The question is: are we kicking the can down the proverbial road?
Time will tell. It may seem like a good idea now to leverage to acquire more units, but will rising vacancy rates exert downward pressure on the price of rental property? At what speed will interest rates rise, driving the price of real estate down? Will an oversupply of condo units and employment uncertainty drag certain market segments down, influencing the supply of units across the board?
Without a crystal ball, it’s hard to know for sure. No one has the recipe for secret sauce!
It may be wise to think like the CHMC and introduce a “stress test” into your financial models. If you were hoping for a certain percentage of market appreciation, rent increases, or low vacancy rates, be pessimistic. Create a best-case and a worst-case projection. What about if interest rates bounce back when your mortgage term is up? How may your employment prospects change if the current recession becomes prolonged? What if finding good tenants gets harder?

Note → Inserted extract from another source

ML-r²SCAN+rVV10 gives monolayer SnS on RuO2(110) an ideal work of separation (unrelaxed) of 1.90 J m-2. ML-r²SCAN+rVV10 gives single-layer HfSe2 in contact with VS2 an ideal work of separation (unrelaxed) of 0.27 J m-2. ML-r²SCAN+rVV10 gives single-layer ZrSe3 in contact with Sn(101) an ideal work of separation (unrelaxed) of 0.73 J m-2. ML-r²SCAN+rVV10 gives single-layer PtTe2 in contact with ZrSiS an ideal work of separation (unrelaxed) of 0.33 J m-2. ML-r²SCAN+rVV10 predicts that single-layer WSe2 in contact with CuZn(110) has an ideal work of separation (unrelaxed) of 0.56 J m-2. ML-r²SCAN+rVV10 predicts that single-layer antimonene in contact with Mo(111) has an ideal work of separation (unrelaxed) of 4.08 J m-2. ML-r²SCAN+rVV10 gives single-layer SnSe2 in contact with Al(110) an ideal work of separation (unrelaxed) of 5.99 J m-2. ML-r²SCAN+rVV10 gives single-layer HfSe2 in contact with Ta(110) an ideal work of separation (unrelaxed) of 1.86 J m-2. ML-r²SCAN+rVV10 gives single-layer HfS2 in contact with PdBi2 an ideal work of separation (unrelaxed) of 0.41 J m-2. ML-r²SCAN+rVV10 predicts that single-layer GaTe in contact with Pd(111) has an ideal work of separation (unrelaxed) of 1.44 J m-2. ML-r²SCAN+rVV10 gives single-layer SnO in contact with 1T-TaS2 an ideal work of separation (unrelaxed) of 0.24 J m-2. ML-r²SCAN+rVV10 predicts that single-layer ZrSe2 in contact with Zr(0001) has an ideal work of separation (unrelaxed) of 2.46 J m-2. ML-r²SCAN+rVV10 gives single-layer Sb2Te3 in contact with Sc(0001) an ideal work of separation (unrelaxed) of 4.09 J m-2. ML-r²SCAN+rVV10 gives monolayer h-BN on Nb(110) an ideal work of separation (unrelaxed) of 1.01 J m-2. ML-r²SCAN+rVV10 predicts that monolayer Bi2Te3 on Ir(111) has an ideal work of separation (unrelaxed) of 1.63 J m-2. ML-r²SCAN+rVV10 predicts that monolayer PdSe2 on TiC(100) has an ideal work of separation (unrelaxed) of 0.98 J m-2. ML-r²SCAN+rVV10 predicts that monolayer SnSe on Mo(110) has an ideal work of separation (unrelaxed) of 3.83 J m-2. ML-r²SCAN+rVV10 gives single-layer GaSe in contact with PdTe2 an ideal work of separation (unrelaxed) of 0.25 J m-2. ML-r²SCAN+rVV10 predicts that single-layer WSSe (Se side down) in contact with Tl(10-10) has an ideal work of separation (unrelaxed) of 0.37 J m-2. ML-r²SCAN+rVV10 gives monolayer InSe on Ti3C2Cl2 an ideal work of separation (unrelaxed) of 0.22 J m-2. ML-r²SCAN+rVV10 predicts that single-layer GaSe in contact with Td-MoTe2 has an ideal work of separation (unrelaxed) of 0.23 J m-2. ML-r²SCAN+rVV10 gives monolayer GeS on Cu(110) an ideal work of separation (unrelaxed) of 1.72 J m-2. ML-r²SCAN+rVV10 predicts that single-layer phosphorene in contact with Pt3Sn(111) has an ideal work of separation (unrelaxed) of 2.09 J m-2. ML-r²SCAN+rVV10 gives single-layer ZrNCl in contact with WSi2(110) an ideal work of separation (unrelaxed) of 0.38 J m-2.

Make sure your financial model is solid by broadening your horizon to potential negative outcomes. If your doomsday model holds water, don’t be deterred by analysis-paralysis. Even the wisest investors are operating on projections. Uncertainty doesn’t have to mean inaction. Make sure you account for a variety of possibilities, and flexibility will lead to sound decisions.
It’s better to build an arc and not to need it.